At the end of the day, improving the quality of living while recognizing and retaining the traditional culture is key, and the CBT Vietnam project has made a lot of effort over the past 10 years to build capacity and relations between the ethnic minorities and Vietnamese tour operators so that tourism can be a long-standing, sustainable and positive experience for all parties.

About Kyle Sandilands

Kyle Sandilands

Kyle Sandilands is a Canadian filmmaker with a background in shooting, directing and editing and is always searching for projects that push the limits physically, creatively and experientially.

Kyle has shot and directed documentaries on four continents, putting him everywhere from the subzero temperatures of the Canadian Arctic to the stifling heat of Tanzania for a CBC Doczone film.

He’s directed several short documentaries about the impacts of tourism in the hill tribe villages of Northern Vietnam, travelled to Hyderabad, India to document corneal transplantation and eye-banking in the country’s leading eye-care facility and, most recently, filmed a project about Cambodia’s king and prime minister inaugurating the country’s new state-of-the-art neurosurgical centre.

2 comments

  1. Tad McKoan

    I was really moved by this film. The Red Dzao ladies appeared in the most natural way I can imagine. They are making big impacts to the indigenous community in Sa Pa. Thank you CBT Vietnam for making changes for those people! Keep it up!

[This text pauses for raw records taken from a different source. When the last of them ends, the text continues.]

S 12.851 5.287 10.876
S 7.311 8.431 10.858
S 10.997 8.432 10.876
S -5.482 11.613 10.874
S 1.816 11.604 10.855
S 5.463 11.567 10.882
S 9.147 11.573 10.892
S 12.829 11.576 10.899
S 3.638 14.749 10.942
S 7.288 14.678 10.942
S -3.67 14.787 10.933
S -0.013 14.775 10.926
P 20.781 1.976 11.005
S 10.987 2.121 10.959
S 10.978 14.698 10.951
S -7.324 14.778 10.96
S 5.462 17.898 11.039
S -9.186 17.978 11.041
S -5.511 17.985 10.983
S -1.846 17.961 10.964
S 1.811 17.95 10.993
S 9.097 17.662 11.068
S 18.755 1.783 11.337

A slab (PS71Sn36, charge +1, net moment 2 μB), relaxed in HSE06:
108
Lattice="21.9573 0 0 -10.9787 19.0156 0 0 0 19" pbc="T T F"
S 0.005 4.261 7.944
S 3.717 4.254 7.978
S 18.233 4.259 7.956
S -1.846 7.421 8.001
S 1.848 7.421 8.005
S 5.511 7.411 8.043
S 16.445 7.413 8.037
S 0 10.583 8.04
S 1.775 1.032 8.146
S 20.184 1.028 8.127
S 5.464 1.053 8.098
S 9.141 1.06 8.083
S 12.812 1.06 8.078
S 16.489 1.053 8.082
S 7.328 4.226 8.066
S 10.977 4.228 8.077
S 14.625 4.227 8.057
S 9.154 7.397 8.078
S 12.8 7.398 8.075
S -3.67 10.579 8.054
S 3.67 10.578 8.054
S 7.327 10.564 8.077
S 10.978 10.56 8.091
S 14.629 10.565 8.076
S -5.498 13.742 8.084
S -1.835 13.747 8.067
S 1.833 13.746 8.065
S 5.497 13.74 8.079
S 9.151 13.72 8.096
S 12.806 13.722 8.099
S -7.338 16.913 8.118
S -3.672 16.911 8.087
S -0.002 16.911 8.074
S 3.669 16.909 8.079
S 7.337 16.909 8.105
S 10.979 16.876 8.127
Sn 20.046 3.263 9.314
Sn 1.906 3.265 9.351
Sn 0 6.382 9.418
Sn 7.325 -0.002 9.54
Sn 10.978 0 9.528
Sn 5.517 3.173 9.513
Sn 9.156 3.171 9.53
Sn 12.801 3.171 9.524
Sn 16.439 3.173 9.497
Sn 7.328 6.344 9.518
Sn 10.978 6.338 9.534
Sn 14.629 6.344 9.51
Sn -3.679 6.38 9.454
Sn 3.679 6.381 9.465
Sn -5.493 9.517 9.512
Sn -1.831 9.532 9.483
Sn 1.831 9.532 9.484
Sn 5.492 9.518 9.514
Sn 9.149 9.502 9.54
Sn 12.808 9.501 9.539
Sn -7.31 12.66 9.539
Sn -3.658 12.685 9.52
Sn -0.001 12.691 9.51
Sn 3.657 12.685 9.517
Sn 7.309 12.66 9.537
Sn -5.483 15.843 9.546
Sn 5.482 15.843 9.537
Sn -1.828 15.851 9.528
Sn 1.827 15.851 9.524
Sn 3.653 19.014 9.53
Sn 10.978 12.654 9.555
Sn 9.124 15.79 9.566
Sn 12.832 15.791 9.573
Sn -7.31 19.008 9.586
Sn 7.309 19.008 9.565
Sn 10.975 18.843 9.658
P 0.012 2.063 10.886
S 3.608 2.159 10.949
S 18.358 2.16 10.925
S -1.817 5.27 10.859
S 1.817 5.286 10.873
S 5.463 5.287 10.94
S 16.496 5.283 10.928
S -3.645 8.445 10.939
S -0.002 8.443 10.915
S 3.645 8.451 10.943
S 7.311 2.119 10.984
S 10.981 2.113 10.981
S 14.651 2.119 10.973
S 9.142 5.28 10.979
S 12.818 5.279 10.975
S 7.306 8.444 10.975
S 10.979 8.443 10.99
S 14.652 8.442 10.971
S -5.475 11.609 10.978
S -1.825 11.619 10.957
S 1.824 11.62 10.957
S 5.474 11.612 10.977
S 9.139 11.608 10.995
S 12.817 11.607 10.996
S -7.296 14.76 11.007
S -3.652 14.79 10.983
S 0 14.792 10.973
S 3.653 14.792 10.978
S 7.294 14.762 11.001
S 10.976 14.765 11.011
S 9.096 17.887 11.046
S -5.479 17.962 11.009
S -1.827 17.962 10.984
S 1.829 17.962 10.979
S 5.481 17.966 10.995
S -9.104 17.886 11.056

A slab (PS71Sn36, charge +1), relaxed in HSE06:
108
Lattice="21.9573 0 0 -10.9787 19.0156 0 0 0 19" pbc="T T F"
S 0.114 4.281 7.705
S 3.847 4.296 7.806
S 18.297 4.139 7.946
S 1.859 7.419 7.895
S -1.849 7.453 7.853
S -0.004 10.607 7.945
S 20.043 0.86 7.952
S 7.371 4.215 8.023
S 14.584 4.237 7.956
S 5.536 7.419 7.953
S 9.174 7.387 8.01
S 12.814 7.391 8.009
S 16.468 7.377 7.967
S -3.682 10.61 7.966
S 3.667 10.574 7.973
S 7.332 10.557 8.001
S 10.991 10.558 8.022
S 14.633 10.575 8.011
S 5.476 13.725 8.031
S 9.155 13.705 8.039
S -1.85 13.775 8.026
S 1.822 13.761 8.023
S 5.446 1.047 8.085
S 12.83 1.048 8.109
S 9.146 1.055 8.092
S 10.994 4.209 8.054
S -5.519 13.784 8.052
S 12.8 13.765 8.077
S -3.692 16.926 8.087
S -0.009 16.922 8.08
S 3.657 16.915 8.093
S 7.292 16.862 8.095
S -7.378 16.953 8.138
S 16.522 1.035 8.159
S 1.644 1.071 8.204
S 10.967 16.958 8.193
Sn -1.655 3.158 9.007
Sn 2.051 3.308 9.092
Sn 16.354 3.221 9.33
Sn -0.017 6.404 9.281
Sn 7.343 6.346 9.449
Sn -3.621 6.377 9.372
Sn 3.694 6.39 9.351
Sn 14.644 6.357 9.443
Sn -5.483 9.531 9.427
Sn -1.835 9.545 9.37
Sn 1.826 9.538 9.385
Sn 5.493 9.509 9.434
Sn -0.011 12.697 9.447
Sn 7.302 0.001 9.541
Sn 5.557 3.169 9.465
Sn 9.169 3.169 9.521
Sn 12.794 3.159 9.522
Sn 10.991 6.338 9.479
Sn 9.159 9.499 9.466
Sn 12.82 9.504 9.466
Sn 7.302 12.637 9.475
Sn 10.99 12.647 9.5
Sn -7.328 12.691 9.493
Sn -3.674 12.705 9.465
Sn 3.649 12.672 9.459
Sn 9.13 15.741 9.529
Sn 1.82 15.844 9.518
Sn 5.478 15.805 9.533
Sn -5.517 15.871 9.547
Sn -1.846 15.857 9.52
Sn -0.007 19.008 9.548
Sn 3.604 0.02 9.603
Sn 12.772 15.853 9.6
Sn 7.362 18.91 9.605
Sn 3.662 18.988 9.585
Sn 10.783 18.974 9.783
S 1.778 5.191 10.697
S -1.79 5.328 10.685
S 16.541 5.221 10.833
S 0.008 8.447 10.796
S 3.629 8.42 10.849
S -3.644 8.463 10.837
S 3.595 2.238 10.859
S 5.457 5.301 10.855
S 9.154 5.294 10.936
S 12.85 5.286 10.922
S 7.311 8.437 10.899
S 10.996 8.438 10.921
S 14.679 8.431 10.899
S -5.486 11.618 10.911
S -1.833 11.61 10.877
S 1.816 11.603 10.884
S 5.46 11.569 10.911
S 9.144 11.58 10.927
S 12.828 11.582 10.939
S -0.013 14.777 10.947
S 7.316 2.135 10.972
S 10.992 2.12 10.992
S 14.714 2.154 10.956
S 7.278 14.677 10.965
S 10.971 14.701 10.997
S -7.328 14.787 10.993
S -3.671 14.79 10.96
S 3.639 14.756 10.956
S 5.473 17.92 11.019
S -5.511 17.991 11.011
S -1.846 17.963 10.989
S 1.815 17.952 11.005
S 9.042 17.655 11.103
S -9.182 17.99 11.084
P -1.051 2.056 11.169
S 18.804 1.755 11.295

A slab (PS71Sn36, net moment 1 μB), relaxed in HSE06:
108
Lattice="21.9573 0 0 -10.9787 19.0156 0 0 0 19" pbc="T T F"
S 9.145 1.063 8.033
S 12.806 1.063 8.023
S 16.468 1.06 8.045
S 10.975 4.235 8.048
S 14.633 4.232 8.046
S -1.832 7.393 8.049
S 16.461 7.396 8.048
S -3.665 10.563 8.026
S 0.001 10.559 8.02
S 3.666 10.559 8.032
S 14.629 10.563 8.049
S -5.496 13.732 8.034
S -1.834 13.733 8.008
S 1.833 13.731 8.006
S 5.496 13.728 8.03
S -3.666 16.907 8.027
S -0.002 16.906 8.006
S 3.664 16.904 8.016
S 1.846 1.049 8.104
S 20.119 1.05 8.096
S 5.49 1.062 8.065
S 0.003 4.236 8.099
S 3.67 4.23 8.085
S 7.319 4.231 8.065
S 18.289 4.231 8.066
S 1.837 7.392 8.057
S 5.495 7.393 8.064
S 9.148 7.397 8.068
S 12.803 7.398 8.06
S 7.326 10.56 8.055
S 10.977 10.563 8.067
S 9.153 13.729 8.062
S 12.804 13.731 8.064
S -7.323 16.9 8.065
S 7.325 16.898 8.053
S 10.981 16.892 8.082
Sn 10.978 -0.001 9.466
Sn 5.515 3.166 9.53
Sn 9.155 3.168 9.5
Sn 12.801 3.168 9.488
Sn 16.441 3.166 9.507
Sn 20.063 3.206 9.544
Sn 0 6.346 9.518
Sn 7.324 6.341 9.522
Sn 10.978 6.34 9.514
Sn 14.632 6.342 9.506
Sn -3.67 6.363 9.509
Sn 3.67 6.361 9.527
Sn -5.492 9.515 9.491
Sn -1.831 9.514 9.478
Sn 1.831 9.514 9.483
Sn 5.492 9.514 9.502
Sn 9.15 9.507 9.519
Sn 12.807 9.508 9.514
Sn -7.315 12.672 9.5
Sn -3.659 12.678 9.469
Sn 0 12.679 9.455
Sn 3.658 12.678 9.469
Sn 7.315 12.672 9.5
Sn 10.979 12.672 9.521
Sn -9.133 15.827 9.528
Sn -5.484 15.842 9.49
Sn -1.829 15.846 9.458
Sn 1.828 15.846 9.452
Sn 5.484 15.843 9.479
Sn 9.134 15.827 9.522
Sn -7.312 19.011 9.529
Sn -3.654 19.013 9.49
Sn 3.653 19.014 9.473
Sn 7.312 19.011 9.512
Sn 1.893 3.203 9.556
Sn 10.98 18.946 9.554
P -0.004 2.115 10.89
S 10.982 2.103 10.936
S 14.612 2.105 10.94
S -3.666 8.477 10.944
S -0.002 8.472 10.941
S -5.48 11.624 10.938
S -1.826 11.63 10.916
S 1.825 11.632 10.918
S 5.479 11.627 10.942
S -3.647 14.787 10.922
S 0.001 14.79 10.903
S 3.648 14.79 10.916
S -1.82 17.95 10.921
S 1.824 17.951 10.913
S 5.47 17.951 10.935
S 3.72 2.108 10.994
S 7.348 2.105 10.959
S 18.234 2.11 10.975
S -1.859 5.337 10.977
S 1.854 5.337 10.988
S 5.499 5.289 10.973
S 9.155 5.278 10.963
S 12.807 5.277 10.953
S 16.458 5.287 10.952
S 3.664 8.48 10.956
S 7.317 8.457 10.965
S 10.98 8.451 10.967
S 14.641 8.455 10.954
S 9.143 11.62 10.964
S 12.815 11.618 10.962
S -7.298 14.77 10.959
S 7.297 14.773 10.952
S 10.977 14.779 10.97
S -9.116 17.91 10.993
S -5.47 17.948 10.952
S 9.112 17.911 10.984

A slab (PS71Sn36, net moment 1 μB), relaxed in HSE06:
108
Lattice="21.9573 0 0 -10.9787 19.0156 0 0 0 19" pbc="T T F"
S 0.138 4.305 7.698
S 3.861 4.306 7.803
S 20.019 0.873 7.881
S 1.853 7.422 7.921
S -1.857 7.459 7.908
S 7.387 4.214 8.039
S 18.314 4.219 7.974
S 5.542 7.416 7.969
S 9.194 7.374 8.044
S 16.464 7.38 8.042
S 7.335 10.546 8.007
S 11 10.539 8.031
S -3.686 10.611 7.99
S -0.007 10.608 7.969
S 3.665 10.569 7.989
S 14.638 10.57 8.03
S 5.466 13.717 8.031
S 9.155 13.688 8.014
S -5.517 13.78 8.046
S -1.852 13.774 8.034
S 1.815 13.756 8.038
S 1.661 1.081 8.149
S 5.452 1.051 8.068
S 9.146 1.054 8.109
S 11.029 4.201 8.13
S 12.842 7.358 8.088
S 12.802 13.757 8.053
S 7.279 16.834 8.056
S -7.373 16.948 8.1
S -3.691 16.926 8.081
S -0.02 16.923 8.094
S 3.636 16.91 8.119
S 10.969 16.954 8.133
S 16.46 0.98 8.178
S 12.814 1.054 8.165
S 14.665 4.19 8.183
Sn -1.675 3.171 8.927
Sn 2.05 3.313 9.068
Sn -0.028 6.412 9.323
Sn 3.694 6.39 9.367
Sn -1.839 9.544 9.403
Sn 1.824 9.539 9.409
Sn 5.496 9.507 9.447
Sn 7.301 0.003 9.537
Sn 5.556 3.168 9.459
Sn 7.352 6.341 9.468
Sn 11.012 6.326 9.547
Sn -3.627 6.359 9.462
Sn -5.481 9.518 9.464
Sn 9.167 9.492 9.48
Sn 12.829 9.495 9.496
Sn 7.301 12.636 9.466
Sn 10.991 12.646 9.484
Sn -3.677 12.701 9.472
Sn -0.014 12.696 9.463
Sn 3.647 12.673 9.471
Sn 14.628 12.687 9.486
Sn 9.121 15.746 9.479
Sn 1.815 15.843 9.535
Sn 5.469 15.81 9.533
Sn -5.521 15.871 9.528
Sn -1.848 15.858 9.522
Sn 7.321 18.917 9.527
Sn 3.596 0.02 9.56
Sn 12.83 3.148 9.637
Sn 9.179 3.165 9.552
Sn 14.675 6.332 9.571
Sn 12.767 15.856 9.555
Sn -0.003 19.011 9.577
Sn 3.659 18.995 9.635
Sn 16.472 3.157 9.669
Sn 10.769 18.977 9.706
S 1.796 5.185 10.701
S -1.752 5.335 10.745
S 3.578 2.23 10.834
S 0.026 8.462 10.832
S 5.457 5.295 10.862
S 3.639 8.421 10.866
S 7.31 8.44 10.912
S -3.624 8.499 10.884
S -5.491 11.636 10.923
S -1.831 11.625 10.896
S 1.821 11.607 10.901
S 5.467 11.569 10.915
S 9.144 11.588 10.92
S 12.817 11.606 10.939
S 7.287 14.675 10.943
S 7.292 2.129 10.978
S 10.947 2.106 11.043
S 9.135 5.294 10.974
S 12.824 5.296 11.035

  2. It has been a true honour to be able to work along side Kyle Sandilands while creating this and a few other shorter films. A big thank you goes out to Kyle who has battled unrelenting monsoon rains, long scooter rides through the jungle and Vietnam’s infamous humidity. There are several people who have put an enormous amount of time into this Capilano University/PATA Foundation-funded project and Kyle is one of those people.

    Thank you Kyle for your creativity and all of the time and effort you have put into telling the CBT Vietnam story.